"The Quest for Resilience"
Harvard Business Review
September 2003, pp. 52-65
Organizational resilience is currently a hot topic, and this article is the seminal discussion of the issue.
The authors state that "Strategic resilience is not about responding to a one-time crisis. It's not about rebounding from a setback. It's about continuously anticipating and adjusting to deep, secular trends that can permanently impair the earning power of a core business. It's about having the capacity to change before the case for change becomes desperately obvious."
The approach to strategic resilience suggested in this article is to develop an aspiration of "Zero Trauma." This means that revolutionary change can happen in "lightening-quick evolutionary steps—with no surprises, no convulsive reorganizations, no colossal write-offs, and no indiscriminate, across-the-board layoffs."

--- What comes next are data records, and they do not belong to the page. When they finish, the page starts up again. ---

{"formula": "Ba₃InBi₃", "sg": "Cmce, orthorhombic", "case": "K_Ba", "xc": "ML-HSE06", "remark": "further charges may be stable", "transition level above valence band (0/-1) [eV]": 0.01}
{"formula": "LaZnSe₂", "sg": "C2/m, monoclinic", "case": "V_La", "xc": "ML-HSE06", "remark": "further charges may be stable", "transition level above valence band (0/-1) [eV]": 0.26}
{"formula": "orthorhombic Ag1 Bi1 Pt1 S3", "sg": "P212121", "case": "substitutional samarium on the platinum site", "xc": "ML-r²SCAN with HSE06 band edges", "remark": "further charges may be stable; 4f levels left out", "transition level above valence band (0/-1) [eV]": 1.29}
{"formula": "Zn2SnSiP4", "sg": "I-4", "case": "Li on Zn's site", "xc": "ML-DD-RSH-CAM", "remark": "further charges may be stable", "transition level above valence band (0/-1) [eV]": 0.02}
{"formula": "InSiO₃", "sg": "P3̄1m, trigonal", "case": "Cl_O", "xc": "ML-HSE06", "remark": "further charges may be stable", "transition level above valence band (0/-1) [eV]": 3.92}
{"formula": "Ca₉As₂Se₆", "sg": "P3̄1m, trigonal", "case": "V_As", "xc": "ML-r²SCAN with HSE06 band edges", "remark": "further charges may be stable", "transition level above valence band (0/-1) [eV]": 2.06}
{"formula": "B₃P₂N", "sg": "Pca2₁, orthorhombic", "case": "V_P", "xc": "ML-HSE06", "remark": "further charges may be stable", "transition level above valence band (0/-1) [eV]": 1.24}
{"formula": "strontium orthosilicate (Sr₂SiO₄)", "sg": "Cccm, orthorhombic", "case": "V_Si", "xc": "ML-HSE06", "remark": "further charges may be stable", "transition level above valence band (0/-1) [eV]": 2.25}
{"formula": "SrSc₂Mn₂InS₆", "sg": "P1̄, triclinic", "case": "V_Mn", "xc": "ML-r²SCAN+rVV10 with HSE06 band edges", "remark": "further charges may be stable", "transition level above valence band (0/-1) [eV]": 0.49}
{"formula": "ordered SnSe₀.₈₇₅S₀.₁₂₅", "sg": "P1̄, triclinic", "case": "V_Sn", "xc": "ML-HSE06", "remark": "further charges may be stable", "transition level above valence band (0/-1) [eV]": 0.01}
{"formula": "copper zinc germanium sulfide (Cu₂ZnGeS₄)", "sg": "I4̄2m, tetragonal", "case": "N_S", "xc": "ML-DD-RSH-CAM", "remark": "further charges may be stable", "transition level above valence band (0/-1) [eV]": 1.30}
{"formula": "Cu₂HgSiTe₄", "sg": "I4̄2m, tetragonal", "case": "Pd_Hg", "xc": "ML-HSE06", "remark": "further charges may be stable", "transition level above valence band (0/-1) [eV]": 0.36}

Properties predicted by machine learning for possibly hypothetical materials (not calculations).

With an ML model of a dielectric-dependent hybrid+SOC, we obtain for the junction between β-Al0.75Ga1.25O3 and β-Al1.25In0.5Ga0.25O3 on β-Al0.25Ga1.75O3(010) (remark: this method failed a lab check) an electron barrier from β-Al0.75Ga1.25O3 into β-Al1.25In0.5Ga0.25O3 of -0.43 eV.
With ML-DFT (r2SCAN), we obtain for Zn4GePtO8(0001) (space group P-31m) an ionisation energy of 5.92 eV.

compound; theory; remark; ρ [g cm⁻³]
(Al0.68La0.32)2O3 glass; ML-r2SCAN+rVV10; a learned potential made the glass; 4.4
glassy Mo3Ta; ML-r²SCAN; a learned potential made the glass; 11.7
amorphous Sn53Ge31Zn9Ag7 oxide; ML-r2SCAN+rVV10; a learned potential made the glass; 5.9
Hf-Al-Ti-O glass (cation ratio Hf:Al:Ti = 42:37:21); ML-r2SCAN+rVV10; a learned potential made the glass; 6.4
amorphous Sn42Ge24Zr22Sr12 oxide; ML-r2SCAN+rVV10; a learned potential made the glass; 5.5
Si30.7Al5.9Pb5.4B3.2O3.8N51 glass; ML-r2SCAN+rVV10; a learned potential made the glass; 3.8
amorphous Zr67Si18Ta10Hf5 oxide; ML-r2SCAN+rVV10; a learned potential made the glass; 5.4
Zr-Ta-Y-O glass (cation ratio Zr:Ta:Y = 60:22:18); ML-r2SCAN+rVV10; a learned potential made the glass; 6.2
germanium-antimony-tellurium glass (14 at.% Ge, 72 at.% Sb and 14 at.% Te); ML-r2SCAN+rVV10; a learned potential made the glass; 6.0
Zn-Bi-Ta-O glass (cation ratio Zn:Bi:Ta = 42:40:18); ML-r2SCAN+rVV10; a learned potential made the glass; 7.8
amorphous Sc63Te19Ti18 oxide; ML-r2SCAN+rVV10; a learned potential made the glass; 4.3
amorphous Zr65Co20Ta15 oxide; ML-r2SCAN+rVV10; a learned potential made the glass; 6.0
glassy iron-lanthanum-silicon (64 at.% Fe, 21 at.% La and 15 at.% Si); ML-r²SCAN; a learned potential made the glass; 6.6
amorphous Sn45As22Se33; ML-r2SCAN+rVV10; a learned potential made the glass; 5.5
amorphous Ga54Al20Nb17Ti9 oxide; ML-r2SCAN+rVV10; a learned potential made the glass; 4.6
P-Si-Y-La-O glass (cation ratio P:Si:Y:La = 75:12:10:3); ML-r2SCAN+rVV10; a learned potential made the glass; 2.8
Si/La-doped HfO2 glass (13 cation % Si and 10 cation % La); ML-r2SCAN+rVV10; a learned potential made the glass; 8.2
IGTO glass (In:Sn:Ga = 41:38:21); ML-r2SCAN+rVV10; a learned potential made the glass; 6.5
glassy nickel-niobium-boron (70 at.% Ni, 16 at.% Nb and 14 at.% B); ML-r²SCAN; a learned potential made the glass; 8.7
Ta-Hf-Zr-Si-O glass (cation ratio Ta:Hf:Zr:Si = 74:14:9:3); ML-r2SCAN+rVV10; a learned potential made the glass; 7.5
Al26.2Lu11.6Ca5.2O47.3N9.7 glass; ML-r2SCAN+rVV10; a learned potential made the glass; 5.0
Si-Al-Ca-O glass (cation ratio Si:Al:Ca = 64:30:6); ML-r2SCAN+rVV10; a learned potential made the glass; 2.4
amorphous Ge42P13S45; ML-r2SCAN+rVV10; a learned potential made the glass; 3.5
amorphous Ir69Pt31 oxide; ML-r2SCAN+rVV10; a learned potential made the glass; 8.5
amorphous C69Co18B13; ML-r²SCAN; a learned potential made the glass; 5.3
glassy iron-hafnium-silicon (58 at.% Fe, 34 at.% Hf and 8 at.% Si); ML-r²SCAN; a learned potential made the glass; 10.7
amorphous Ti41Zr24Al21La14 oxide; ML-r2SCAN+rVV10; a learned potential made the glass; 4.6
amorphous Si84Ca9Al7 oxynitride with 50% N; ML-r2SCAN+rVV10; a learned potential made the glass; 2.8
ZTO glass (Zn:Sn = 74:26); ML-r2SCAN+rVV10; a learned potential made the glass; 6.0
amorphous La50W28Sb22 oxynitride with 32% N; ML-r2SCAN+rVV10; a learned potential made the glass; 6.5
Zr27.8La14.3O19.7N38.2 glass; ML-r2SCAN+rVV10; a learned potential made the glass; 5.7
amorphous Sc83Fe17 oxynitride with 50% N; ML-r2SCAN+rVV10; a learned potential made the glass; 4.0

ZnTa2O4 [Pbcm], (011) surface, from the bulk band edges by ML-HSE06 => valence band maximum below the vacuum level 4.23 eV
Cd₂Si [Fm-3m] by ML-r²SCAN => isotope-pure κph at T = 300 K, averaged over directions (BTE, r2SCAN) 4.0 W/(m·K)
gold(111)/matlockite-type bismuth oxychloride (001) by ML-r2SCAN+rVV10 with HSE06 band edges => Schottky barrier to the conduction band 0.37 eV
TiZn3 on Si(110) by ML-r2SCAN with HSE06 band edges (remark: this method failed a lab check) => Schottky barrier to the conduction band 0.34 eV
platinum(001)/Al-terminated 211 MAX-type vanadium aluminum carbide (0001) by ML-r2SCAN+rVV10 (remark: this method failed a lab check) => work of separation 5.20 J/m²
a-Fe-Sc-B (11 at.% Sc and 8 at.% B, balance Fe) by ML-r²SCAN (remark: a learned potential made the glass; the modulus is about 15% above a fully relaxed glass's) => Young's modulus (Y) 125 GPa
melt-quenched amorphous ZrYON (26.8 at.% Zr, 15.1 at.% Y, 22.1 at.% O and 36.1 at.% N) by ML-r2SCAN+rVV10 (remark: a learned potential made the glass) => density (d) 5.34 g cm⁻³
a-Al₂O₃ covered by TiY, with 4.5 O/nm² at the interface by ML-r²SCAN (remark: a learned potential made the glass; this method failed a lab check) => effective work function of the metal on the dielectric 3.24 eV
Y₆TeS₁₂ [R-3], (40-41) slab by ML-r²SCAN => surface energy σ 0.49 J/m²
palladium(111)/ML α-In₂Se₃ (tetrahedral indium down) junction by ML-r2SCAN+rVV10 with HSE06 band edges (remark: this method failed a lab check) => Schottky barrier to the conduction band 0.61 eV
melt-quenched amorphous SiZrON (29.9 at.% Si, 8.4 at.% Zr, 32.1 at.% O and 29.6 at.% N) by ML-r²SCAN (remark: a learned potential made the glass) => low-frequency dielectric constant 9.5
Sc₂Cd₂TeSe₂S₂ [P2₁/c], vacant Se site, in the growth that favours it most by ML-r2SCAN+rVV10 with HSE06 band edges (remark: further charges may be stable) => E_form (EF at midgap) 1.68 eV
ScFeCr₂O₆ [R3] by ML-r2SCAN+U => bulk modulus 211 GPa
FeB₂ [Pmma], (001) slab by ML-r²SCAN => surface energy σ 2.89 J/m²
AgZn₂SbTe₄ [I-42m], (001) slab by ML-r2SCAN+rVV10 => surface energy σ 0.35 J/m²
RhGa in contact with AlGaAs₂(110) by ML-r²SCAN => interface energy E_int 0.94 J/m²
BaLaRhPd [Pmmn], (001) slab by ML-r2SCAN+rVV10 => surface energy σ 0.38 J/m²
K₂Zr₃Cd₁₇Sn₄ [C2/m], Zr vacancy diffusion, path: the easiest by ML-r2SCAN on a learned potential's paths => diffusion energy barrier 2.08 eV
Li₂TaCo₄O₁₀ [R3] by ML-r2SCAN+U (remark: without LO-TO splitting) => highest-frequency Γ mode without LO–TO splitting 749 cm^-1
Na14Ca2O9 [P-3], O vacancy by ML-r2SCAN with HSE06 band edges (remark: further charges may be stable) => E(+1/0) - E_VBM 3.17 eV
SrSi₂Sn₂NF₁₃ [Cmc2₁] by ML-r²SCAN => bulk modulus 29.6 GPa
melt-quenched amorphous tantalum hafnium oxide (Ta₀.₇₃Hf₀.₂₇O₂.₃₆₅) by ML-r²SCAN (remark: a learned potential made the glass) => low-frequency dielectric constant 18.3
melt-quenched amorphous Ta-Al-O (cation ratio Ta:Al = 93:7) by ML-r2SCAN+rVV10 (remark: a learned potential made the glass) => Young's modulus (Y) 91 GPa
Zn₆Ge₆Pd₁₀Pt₆Au₃ [Cmmm] by ML-r2SCAN+rVV10 => formation energy -0.42 eV per atom
a-Al₂O₃ covered by largely disordered RuTi by ML-r²SCAN (remark: a learned potential made the glass) => rigid work of separation 3.76 J/m²
YInS₃ [Pnma] by ML-r2SCAN+rVV10 => rigidity modulus 32.3 GPa
Na2Ni3F8 [P4332] by ML-r2SCAN+U => bulk modulus 56 GPa
Ra2Sr2Y6SnO15 [C2] by ML-r²SCAN => isotope-pure κph at T = 300 K, averaged over directions (BTE, r2SCAN) 2.92 W/(m·K)
TbSmNbNO8 [Pmm2] by ML-r²SCAN => isotope-pure κph at T = 300 K, averaged over directions (BTE, r2SCAN) 2.51 W/(m·K)
InSnAsO₆ [R-3m] by ML-r2SCAN+U and HSE06 => static dielectric constant 12.1
Rb2Se2 [P-62m], Bi on Se's site by ML-DD-RSH-CAM (remark: further charges may be stable) => acceptor ionization energy (0/-1) 2.60 eV
KTaMoSe4 [Pmm2] by ML-r²SCAN => electronic contribution to the dielectric constant from r2SCAN 9.7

There are four challenges identified to becoming resilient:
- The Cognitive Challenge: Denial, nostalgia, and arrogance are the three elements to root out. The organization must perpetually stay aware of changes and be willing to look at how those changes will affect the organization's strategy for success;
- The Strategic Challenge: The organization must be able to create multiple new options as alternatives to strategies which will no longer be effective;
- The Political Challenge: The challenges of shifting resources from dying approaches to new approaches must be dealt with. This will often mean resourcing of breakout experiments with capital and with organizational talent;
- The Ideological Challenge: Operational excellence and flawless execution will no longer be sufficient as a creed. Renewal must be continuous and opportunity-driven, rather than episodic and crisis-driven.